Dear Mr Howell;
I agree with Mr. Salter in his opinion of Mr. Freeman. I also think he’s good for the state. Assuming his quoted remarks were really spoken by him and are not being taken out of context, I can’t help but feel a little disappointed.
“Reform in Mississippi is hard because the base stock of this state is a mule-headed bunch of farmers. These farmers have ruled the roost for so long because this is an agricultural state.”
This state IS an agricultural state so who, pray tell, should be ruling the roost here? And case in point these same “mule-headed farmers” were, and still are to some extent, the backbone of the Democratic Party. Back when the Democratic Party claimed to be the party of the working man.
“Holding on to the old politics of race, class and region has starved Mississippi for too long……”
Exactly what does this comment mean?

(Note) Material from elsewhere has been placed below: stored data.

Simulation summary

Within SevenNet-l3i5 (machine-learned potential), the tetragonal Fe5CoNi4(101) surface (P4/m, No. 83) (8.9 Å thick) is found to have a surface energy of 2.35 J/m2.
Within PBEsol, tetragonal Ni5Zn2As (I4/mmm, No. 139) is found to have a bulk modulus of 189 GPa.
Within r²SCAN, a (110) film of TiAu2Al (about 9 Å thick, with Tl for the outermost Al) is found to have a work function of 4.27 eV.
Sulfur on the tellurium site (S_Te) (site 1 of 2) in hexagonal titanium ditelluride (P63mc, No. 186) (1 in every 16 substituted) was studied in r²SCAN+D3(BJ), where its density of states within about 0.4 eV of the Fermi level equals 0.424 states/eV per atom.
Within HSE06, tetragonal Au2Zn2In (I4/mmm, No. 139) is found to have a density of states within about 0.4 eV of the Fermi level of 0.279 states/eV per atom.
Within LDA, monoclinic TaMo2S3Se3 (Cm, No. 8) is found to have a calculated band gap of 0.00 eV.
CaScCu2Ga2 (P-3m1) was studied in r²SCAN, where its lattice constant a equals 4.304 Å and its lattice constant c equals 6.906 Å.
Palladium on the platinum site (Pd_Pt) (site 1 of 3) in tetragonal La2Pt4Al3Si (P-4m2, No. 115) (1 in every 16 substituted) was studied in r²SCAN, where its lattice constant a equals 4.339 Å, its lattice constant c equals 10.19 Å, its mean distance from the doped site to its 4 nearest neighbours equals 2.538 Å and its change in volume per atom equals 0.074 %.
Simulation summary

formula  space group  case  method  result
orthorhombic ordered Hf0.5Zr0.5O2 (1 0 0)  Pmmn  7.1 Å thick  GGA-PBEsol  IP 5.85 eV
trigonal Ta2TiC3 (10-10)  P-3m1  8.2 Å thick  PET-MAD-S 1.6 (machine-learned potential)  surface formation energy 4.04 J/m^2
At the HISS level, Heusler ScPd₂In(1 1 0) (9.2 Å slab) shows a WF of 4.07 eV. According to r²SCAN+rVV10, an O atom occupying a F lattice site (O_F) (site 1 of 3) in a sheet of In₃SeF₇ (on 1 of 21 sublattice sites) (remark: doubtful: it includes the strain energy of another functional's geometry) has a substitution energy E_sub of 3.21 eV. According to r²SCAN, a film, in (010) orientation, of MgTiAu₄ (~9 Å thick ({001} of the parent tetragonal lattice), outermost Au replaced by Hg) has a calculated energy band gap of 0.00 eV. At the GGA-PBEsol level, Pd4Ag [C2/m] (remark: doubtful: it relaxed to a cell whose proportions differ from the given one's by over 8%) shows an average DOS within approximately ±0.4 eV of the Fermi level of 1.424 states/eV per atom. According to HSEsol, Cs₂BiF₆(1 1 1) [No. 225] (5.4 Å slab) has a WF of 5.77 eV. At the GGA-PBEsol level, a Sr atom occupying a K lattice site (Sr_K) (site 1 of 2) in K₃LaBr₆ [No. 148] (on 1 of 12 sublattice sites) shows a substitution energy E_sub of 0.72 eV. According to r²SCAN+SOC, PuIn(1 1 0) [No. 123] (8.8 Å slab) (remark: doubtful: differences from other cells or methods may come from unequal k-meshes, smearings or other settings) has an average DOS within approximately ±0.2 eV of the Fermi level of 1.658 states/eV per atom, a largest on-site spin moment of 5.451 Bohr magnetons and a maximum absolute local orbital moment of 1.594 Bohr magnetons. At the SOGGA level, Au₄In₅Sn₃ [No. 42] shows an average DOS within approximately ±0.4 eV of the Fermi level of 0.338 states/eV per atom.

1. CuInS2 (space group P63/mmc), (11-20) surface, 5.9 Å film: DFT-PBE surface energy 0.30 J/m2
2. (1 1 0) CsCl-type ScRh surface, 6.8-Å-thick slab: DFT-r2SCAN mean distance to the nearest neighbour 2.722 Å, distance between the film's outermost nuclei 4.596 Å, shortest distance between two atoms 2.662 Å
3. Ga₂TeSe, atomically thin sheet: DFT-PBEsol mean in-plane Young's modulus of the sheet 63.57 N/m
4. (1 1 0) cubic TaNb₃ surface (space group Fm-3m), 11.7-Å-thick slab: DFT-PBE mean distance to the nearest neighbour 2.798 Å, distance between the film's outermost nuclei 9.186 Å, shortest distance between two atoms 2.772 Å
5. (11-20) hexagonal manganese antimonide surface, 4.1-Å-thick slab: DFT-PBE mean distance to the nearest neighbour 2.647 Å, distance between the film's outermost nuclei 2.760 Å, shortest distance between two atoms 2.647 Å
6. orthorhombic ruthenium diboride, point defect Fe_Ru, 1 out of 8: DFT-r2SCAN lattice constant a 2.857 Å, lattice constant b 4.621 Å, lattice constant c 4.008 Å, mean distance from the doped site to its 8 nearest neighbours 2.126 Å, change in volume per atom -1.796 %
7. trigonal GaAl₂H₉ (space group P-3m1): DFT-PBE density of states within about 0.4 eV of the Fermi level 0.041 states/eV per atom
8. cubic MgZnAl₄O₈ (space group F-43m): r²SCAN+D3(BJ)-ATM formation energy -3.11 eV/atom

Calculated properties

Calculations on SiC in Amm2 with DFT-r2SCAN yield a cell volume per atom of 11.1 A^3/atom. As measured, SiC (51-layer polytype, R3m) has a volume of 10.34 Å³/atom (diffraction).

With DFT-PBE, we obtain for trigonal MoHfP2 in No. 164 (+1.2% uniaxial strain along [11-20]) an electronic density of states near the Fermi level (within about 0.2 eV) of 0.424 states/eV per atom, an E(ε) − E(0) of 1.245 meV/atom and a σ (uniaxial, tension positive) of 2.145 GPa.

With DFT-PBEsol, we obtain for tetragonal AgPb3 in No. 139 (-0.75% biaxial strain in the (100) plane) an electronic density of states near the Fermi level (within about 0.2 eV) of 0.418 states/eV per atom, an average v_F of 9.892 10⁵ m/s, an E(ε) − E(0) of 0.282 meV/atom and a mean biaxial stress (tension positive) of -0.178 GPa.

With BLYP, we obtain for hexagonal Zr7V in No. 187 (remark: doubtful: it includes the strain energy of another functional's geometry) a formation energy from the elements of 0.13 eV per atom.

With DFT-PBE, we obtain for trigonal AgAlTe2 in No. 164 (+3% biaxial strain in the (0001) plane, other dimensions held) an average v_F of 3.947 10⁵ m/s, an E(ε) − E(0) of 15.30 meV/atom and a mean biaxial stress (tension positive) of 3.104 GPa.

With PET-OMat-S+D3(BJ) (machine-learned potential), we obtain for antifluorite Na2S in No. 225 (+0.5% biaxial strain in the (001) plane) a cell volume per atom of 22.4 A^3/atom. Measurements on unstrained Na2S (Fm-3m) find a volume of 23.39 Å³/atom (diffraction).

Calculations on trigonal MgAl2CGe in No. 156 with DFT-PBE yield a formation energy from the elements of 0.15 eV per atom.

Calculations on a two-dimensional (2D) nanosheet of CrOBr (on the lattice of CrOCl) with DFT-HSE06 yield a calculated E_gap of 3.07 eV.

Calculations on cubic Cu3Fe in No. 225 with DFT-PBE yield a magnetization M of 0.73 Bohr magnetons per atom.

Calculations on monoclinic ordered Ge0.5Si2.5N4 in No. 6 with DFT-PBEsol (remark: without LO-TO splitting) yield a maximum zone-center phonon frequency (no LO-TO splitting) of 1032 cm-1.

With SevenNet-l3i5 (machine-learned potential), we obtain for CuAu-ordered Al0.5Ga0.5N in No. 115 a lowest zone-centre optic mode frequency (negative when imaginary) of 245.2 cm-1.

Calculations on rhombohedral AuAlSTe in No. 160 with PET-OMAD-S (machine-learned potential) yield an elastic tensor component C44 of 7.42 GPa.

To my knowledge. every state in the union has to deal with “politics of race, class and region.” And Mississippi, while being the state the comedians and talking heads of the TV media love to denigrate, is doing as well as any in this regard, and far better than some.
And as to “reform in Mississippi is hard….” Exactly what “reform” is he referring to?

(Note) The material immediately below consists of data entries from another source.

{"formula": "CoPt", "sg": "Pmma", "xc": "r²SCAN", "magnetization [T]": 1.12, "Fermi-level spin polarization [%]": -61, "observed": "CoPt (L1_0, P4/mmm): saturation magnetisation 1.01 T (298 K)"}
{"formula": "CsAuF3", "sg": "C2/m", "xc": "r²SCAN", "band gap E_g neglecting spin-orbit coupling (r2SCAN) [eV]": 1.30}
{"formula": "Cu2Pt(NH3)2(CN)6", "sg": "P-3m1", "xc": "r2SCAN + spin-orbit coupling", "valence-band spin splitting [meV]": 0.00, "k-linear spin-splitting coefficient of the valence band [eV Å]": 0.00, "conduction-band spin splitting Δ_c [meV]": 0.00, "k-linear conduction-band spin-splitting coefficient [eV Å]": 0.00}
{"formula": "PuOsB4", "sg": "Cmmm", "xc": "r²SCAN", "Pu-site μ_spin magnitude (incl. SOC) [μB]": 4.04}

HSE06@PBE predicts that KSr₂AsI₂(112̄0) surface (space group P6̄m2, no. 187) (film thickness 9.0 Å) has a computed lowest direct bandgap of 1.402 eV.
HSE06+D4 gives ordered AlP₀.₅As₀.₅(0 1 0) surface (space group Cm, no. 8) (film thickness 6.0 Å) a computed lowest direct bandgap of 1.007 eV.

Task: estimate the SevenNet-l3i5+D3(BJ) (machine-learned potential) result for tetragonal BaO3Ti.
Answer: total energy with respect to the C2221 structure -5.00 meV/atom

Task: estimate the RPBE result for a two-dimensional structure of HfS4V (+4% biaxial strain in its plane).
Answer: magnetic moment 0.17 Bohr magnetons per atom

Task: estimate the PBEsol result for monoclinic O5SbTa in Pm.
Answer: incompressibility 181 GPa

Q: What does PBEsol give for orthorhombic HfMoSi4Zr2 in Pmmm (at 10 GPa)?
A: The V/N is 15.5 Å3/atom.

Task: estimate the rSCAN result for LaFe3Si2 in P6/mmm (-2.4% biaxial strain in the (0001) plane).
Answer: V/N 14.9 Å3/atom

Task: estimate the LAK result for tetragonal O4TaV in P-421m (remark: doubtful: it includes the strain energy of another functional's geometry).
Answer: enthalpy of formation -3.07 eV atom⁻¹

Q: What does PBEsol give for monoclinic Hf2Si4TiZr in Pm (+0.75% biaxial strain in the (100) plane)?
A: The longest Hf–X distance (X = first-shell neighbor) is 2.911 Å and the ε_zz (z normal to the (100) plane) is -0.393 %.

Task: estimate the PBEsol result for K2NiF4-type MoO4Sr2 (-1.2% uniaxial strain along [110]).
Answer: V/N 13.7 Å3/atom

In today’s political climate I think us “common country folk” should get a little jumpy when politicians (or actors who are business partners of politicians) start talking about “reform.”
Especially when the remarks were made as a host at a cocktail party in Los Angeles given for Bill Luckett, a possible Democratic candidate for governor of Mississippi in 2011, and who is quoted in this same article as inferring that not belonging to the Democratic party means being “a racist or something.”